Hi all
— thanks for the great discussion here!
I wanted to share a small snippet that might help others get started with geocoding in Foundry, especially if you’re looking to first test things locally before turning them into a pipeline or multi-threaded transformation. This approach uses the Nominatim API (OpenStreetMap), and can be a handy base to build on.
Here’s a Python example I’ve used to geocode U.S.-based addresses from a CSV file:
import pandas as pd
import requests
import time
import os
from tqdm import tqdm
tqdm.pandas()
def geocode(address, city, state):
search_address = f"{address}, {city}, {state}, USA".strip().strip(',')
if not search_address or search_address == "USA":
return [None, None]
base_url = "https://nominatim.openstreetmap.org/search"
params = {
"q": search_address,
"format": "json",
"limit": 1,
"addressdetails": 1,
"countrycodes": "us"
}
headers = {
"User-Agent": "OSMGeoCode",
"email" : "your_email" # Replace with your contact email
}
try:
response = requests.get(base_url, params=params, headers=headers)
if response.status_code == 200:
data = response.json()
if data:
lat = float(data[0]["lat"])
lon = float(data[0]["lon"])
time.sleep(1) # Respect Nominatim rate limit
return [lat, lon]
time.sleep(1)
return [None, None]
except Exception:
time.sleep(1)
return [None, None]
How to use:
def geo_code(address, city, state):
return geocode(address, city, state)
INPUT_FOLDER = 'input'
OUTPUT_FOLDER = 'output'
df = pd.read_csv(os.path.join(INPUT_FOLDER, 'addresses.csv'))
features_df = df.progress_apply(lambda row: geo_code(row.iloc[0], row.iloc[1], row.iloc[2]), axis=1, result_type='expand')
features_df.columns = ['lat', 'long']
result_df = pd.concat([df, features_df], axis=1)
result_df.to_csv(os.path.join(OUTPUT_FOLDER, 'geocoded_addresses.csv'), index=False)
A few notes:
- This is designed for simple use cases — and mostly for small/medium datasets.
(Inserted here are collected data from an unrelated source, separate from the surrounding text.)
Relaxed structures: Cs2Li3At5

Films of Cs2Li3At5 with (010) faces were cut to different thicknesses. Each has the bulk's composition, and bare surfaces. Indices refer to the conventional cell of the ordered crystal (C2/m). The in-plane lattice was held at the bulk's, and all atoms relaxed.

Cs2Li3At5 (C2/m), relaxed in PBEsol:
{"group": "C2/m", "cell": {"a": 16.904, "b": 4.79, "c": 10.956, "beta": 115.06}, "sites": [["At", "2d", 0, 0.5, 0.5], ["At", "4i", 0.1049, 0.5, 0.9456], ["At", "4i", 0.1444, 0, 0.3064], ["Cs", "4i", 0.1806, 0, 0.7237], ["Li", "2a", 0, 0, 0], ["Li", "4i", 0.0518, 0.5, 0.2866]]}

Cs2Li3At5 (C2/m), relaxed in r2SCAN:
{"group": "C2/m", "cell": {"a": 17.225, "b": 4.863, "c": 11.31, "beta": 115.45}, "sites": [["At", "2d", 0, 0.5, 0.5], ["At", "4i", 0.1039, 0.5, 0.9414], ["At", "4i", 0.1418, 0, 0.3045], ["Cs", "4i", 0.1828, 0, 0.7255], ["Li", "2a", 0, 0, 0], ["Li", "4i", 0.0505, 0.5, 0.2908]]}

The (010) surface of Cs2Li3At5 (C2/m), 4.8 Å film, relaxed in HSE06:
20
Lattice="16.1296 -0.0623 0 -2.7411 10.9888 0 0 0 15.3954" pbc="T T F"
At -1.371 5.494 5.226
At 1.643 1.769 5.948
At 11.745 9.158 5.948
Li 15.261 2.845 6.091
Li -1.873 8.082 6.091
At 8.661 3.345 6.912
At 4.728 7.581 6.912
Li 0 0 7.513
Cs 4.989 0.158 7.523
Cs 8.4 10.768 7.523
Cs 1.706 5.305 7.872
Li 6.694 5.463 7.883
Cs 11.683 5.622 7.872
At 14.163 2.056 8.484
At -0.775 8.871 8.484
Li 7.563 2.556 9.304
Li 5.826 8.37 9.304
At 5.051 3.694 9.447
At 8.337 7.232 9.447
At 8.065 -0.031 10.169

The (010) surface of Cs2Li3At5 (C2/m), 4.8 Å film, relaxed in PBEsol:
20
Lattice="15.7771 0.001 0 -2.6392 10.6345 0 0 0 15.3954" pbc="T T F"
At -1.32 5.317 5.118
At 1.673 1.649 5.992
Li 14.906 2.725 5.994
Li -1.768 7.91 5.994
At 11.465 8.987 5.992
At 8.508 3.177 6.93
At 4.63 7.458 6.93
Li 0 0 7.62
Cs 4.958 0.165 7.598
Cs 8.18 10.47 7.598
Cs 1.611 5.153 7.798
Li 6.569 5.318 7.775
Cs 11.527 5.483 7.798
At 13.838 2.142 8.465
At -0.7 8.494 8.465
Li 7.44 2.594 9.402
At 4.896 3.669 9.403
At 8.242 6.967 9.403
Li 5.698 8.042 9.402
At 7.889 0.001 10.278

The (010) surface of Cs2Li3At5 (C2/m), 4.8 Å film, relaxed in r2SCAN:
20
Lattice="16.0299 -0.0571 0 -2.7207 10.982 0 0 0 15.3954" pbc="T T F"
At -1.36 5.491 5.157
At 1.667 1.756 5.957
Li 15.16 2.829 6.02
Li -1.851 8.096 6.02
At 11.642 9.169 5.957
At 8.633 3.293 6.938
At 4.676 7.632 6.938
Li 0 0 7.535
Cs 5.02 0.157 7.495
Cs 8.289 10.768 7.495
Cs 1.635 5.305 7.9
Li 6.655 5.462 7.86
Cs 11.675 5.62 7.9
At 14.052 2.113 8.458
At -0.742 8.812 8.458
Li 7.525 2.576 9.376
At 4.988 3.707 9.438
At 8.322 7.218 9.438
Li 5.785 8.349 9.376
At 8.015 -0.029 10.238

The (010) surface of Cs2Li3At5 (C2/m), 7.2 Å film, relaxed in HSE06:
30
Lattice="16.1296 -0.0623 0 -2.7411 10.9888 0 0 0 17.7908" pbc="T T F"
At -1.371 5.494 6.213
At 8.755 3.623 6.296
At 4.633 7.303 6.296
Cs 5.043 0.555 6.388
Cs 8.345 10.371 6.388
At 1.34 1.736 6.712
At 12.049 9.19 6.712
Li 15.032 2.815 6.945
Li -1.643 8.112 6.945
Li 6.694 5.463 7.084
Li 0 0 8.895
At 8.065 -0.031 8.895
At 13.211 1.856 8.895
Li 8.044 2.843 8.895
At 5.264 3.606 8.895
Cs 1.784 5.309 8.895
Cs 11.604 5.618 8.895
At 8.124 7.321 8.895
Li 5.344 8.083 8.895
At 0.177 9.071 8.895
Li 6.694 5.463 10.707
Li 15.032 2.815 10.845
Li -1.643 8.112 10.845
At 1.34 1.736 11.079
At 12.049 9.19 11.079
Cs 5.043 0.555 11.403
Cs 8.345 10.371 11.403
At 8.755 3.623 11.495
At 4.633 7.303 11.495
At -1.371 5.494 11.578

The (010) surface of Cs2Li3At5 (C2/m), 7.2 Å film, relaxed in PBEsol:
30
Lattice="15.7771 0.001 0 -2.6392 10.6345 0 0 0 17.7908" pbc="T T F"
At -1.32 5.317 6.235
At 8.716 3.529 6.318
At 4.422 7.107 6.318
Cs 5.01 0.39 6.422
Cs 8.128 10.246 6.422
At 1.414 1.637 6.746
At 11.724 8.998 6.746
Li 14.71 2.691 6.906
Li -1.572 7.944 6.906
Li 6.569 5.318 7.08
Li 0 0 8.895
At 7.889 0.001 8.895
At 12.887 1.859 8.895
Li 7.943 2.831 8.895
At 5.169 3.478 8.895
Cs 1.728 5.102 8.895
Cs 11.41 5.534 8.895
At 7.968 7.157 8.895
Li 5.195 7.804 8.895
At 0.251 8.777 8.895
Li 6.569 5.318 10.711
Li 14.71 2.691 10.885
Li -1.572 7.944 10.885
At 1.414 1.637 11.045
At 11.724 8.998 11.045
Cs 5.01 0.39 11.369
Cs 8.128 10.246 11.369
At 8.716 3.529 11.473
At 4.422 7.107 11.473
At -1.32 5.317 11.556

The (010) surface of Cs2Li3At5 (C2/m), 7.2 Å film, relaxed in r2SCAN:
30
Lattice="16.0299 -0.0571 0 -2.7207 10.982 0 0 0 17.7908" pbc="T T F"
At -1.36 5.491 6.232
At 8.77 3.614 6.287
At 4.539 7.31 6.287
Cs 5.05 0.489 6.37
Cs 8.26 10.436 6.37
At 1.356 1.738 6.708
At 11.953 9.187 6.708
Li 14.919 2.793 6.922
Li -1.61 8.131 6.922
Li 6.655 5.462 7.065
Li 0 0 8.895
At 8.015 -0.029 8.895
At 13.075 1.861 8.895
Li 8.034 2.848 8.895
At 5.239 3.581 8.895
Cs 1.763 5.281 8.895
Cs 11.546 5.644 8.895
At 8.07 7.344 8.895
Li 5.275 8.077 8.895
At 0.235 9.064 8.895
Li 6.655 5.462 10.726
Li 14.919 2.793 10.869
Li -1.61 8.131 10.869
At 1.356 1.738 11.083
At 11.953 9.187 11.083
Cs 5.05 0.489 11.421
Cs 8.26 10.436 11.421
At 8.77 3.614 11.504
At 4.539 7.31 11.504
At -1.36 5.491 11.559

The (010) surface of Cs2Li3At5 (C2/m), 9.6 Å film, relaxed in HSE06:
40
Lattice="16.1296 -0.0623 0 -2.7411 10.9888 0 0 0 20.1862" pbc="T T F"
At -1.371 5.494 5.732
At 1.331 1.793 6.318
At 12.057 9.134 6.318
At 8.511 3.569 6.553
At 4.877 7.358 6.553
Li 15.008 2.867 6.672
Li -1.619 8.059 6.672
Cs 5.173 0.947 6.769
Cs 8.216 9.98 6.769
Li 6.694 5.463 7.692
Cs 1.843 5.361 8.226
Cs 11.545 5.566 8.226
Li 0 0 8.281
At 13.269 1.799 8.595
At 0.12 9.127 8.595
Li 8.054 2.823 9.248
Li 5.335 8.104 9.248
At 8.065 -0.031 9.359
At 5.346 3.693 9.547
At 8.042 7.234 9.547
At 1.348 1.771 10.639
At 12.04 9.156 10.639
At -1.371 5.494 10.827
Li 14.77 2.578 10.938
Li -1.381 8.348 10.938
At 9.555 3.602 11.591
At 3.834 7.325 11.591
Li 6.694 5.463 11.905
Cs 4.851 0.102 11.961
Cs 8.538 10.824 11.961
Li 0 0 12.494
Cs 1.521 4.517 13.417
Cs 11.867 6.41 13.417
Li 7.816 2.534 13.514
Li 5.572 8.393 13.514
At 14.312 1.832 13.634
At -0.924 9.094 13.634
At 5.363 3.671 13.868
At 8.025 7.256 13.868
At 8.065 -0.031 14.454

The (010) surface of Cs2Li3At5 (C2/m), 9.6 Å film, relaxed in PBEsol:
40
Lattice="15.7771 0.001 0 -2.6392 10.6345 0 0 0 20.1862" pbc="T T F"
At -1.32 5.317 5.805
At 1.399 1.69 6.507
At 8.404 3.34 6.502
At 4.734 7.295 6.502
At 11.739 8.946 6.507
Cs 5.199 0.755 6.82
Li 14.687 2.768 6.783
Li -1.549 7.867 6.783
Cs 7.939 9.881 6.82
Li 6.569 5.318 7.548
Cs 1.839 5.216 8.213
Cs 11.299 5.42 8.213
Li 0 0 8.498
At 12.898 1.765 8.696
At 0.24 8.871 8.696
Li 7.919 2.795 9.214
Li 5.219 7.841 9.214
At 5.207 3.605 9.43
At 7.931 7.031 9.43
At 7.889 0.001 9.558
At -1.32 5.317 10.628
At 1.362 1.713 10.756
At 11.776 8.923 10.756
Li 14.427 2.524 10.972
Li -1.289 8.111 10.972
At 9.448 3.554 11.49
At 3.69 7.082 11.49
Li 6.569 5.318 11.688
Cs 4.73 0.102 11.973
Cs 8.408 10.533 11.973
Li 0 0 12.638
Li 7.659 2.551 13.404
Cs 1.37 4.563 13.366
Cs 11.768 6.073 13.366
Li 5.479 8.085 13.404
At 13.942 1.979 13.684
At 5.17 3.628 13.679
At 7.968 7.007 13.679
At -0.804 8.657 13.684
At 7.889 0.001 14.381

The (010) surface of Cs2Li3At5 (C2/m), 9.6 Å film, relaxed in r2SCAN:
40
Lattice="16.0299 -0.0571 0 -2.7207 10.982 0 0 0 20.1862" pbc="T T F"
At -1.36 5.491 5.77
At 1.354 1.786 6.366
At 11.955 9.139 6.366
At 8.515 3.53 6.507
At 4.795 7.395 6.507
Cs 5.187 0.866 6.717
Li 14.896 2.846 6.685
Li -1.587 8.079 6.685
Cs 8.122 10.059 6.717
Li 6.655 5.462 7.608
Li 0 0 8.347
Cs 1.836 5.341 8.27
Cs 11.473 5.584 8.27
At 13.137 1.795 8.631
At 0.172 9.13 8.631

- It respects Nominatim’s usage policy, including rate limits (1 request/sec).
- You can easily imagine adapting this into a Foundry Code Workbook or converting it into a multi-threaded Spark transformation depending on scale.
Next steps:
- Porting this into a Foundry transformation (happy to collaborate if others are on a similar path).
- Adding multi-threaded capability for use with larger datasets (while still respecting API limits).
Hope this helps as a starting point — would love to hear how others are solving this too!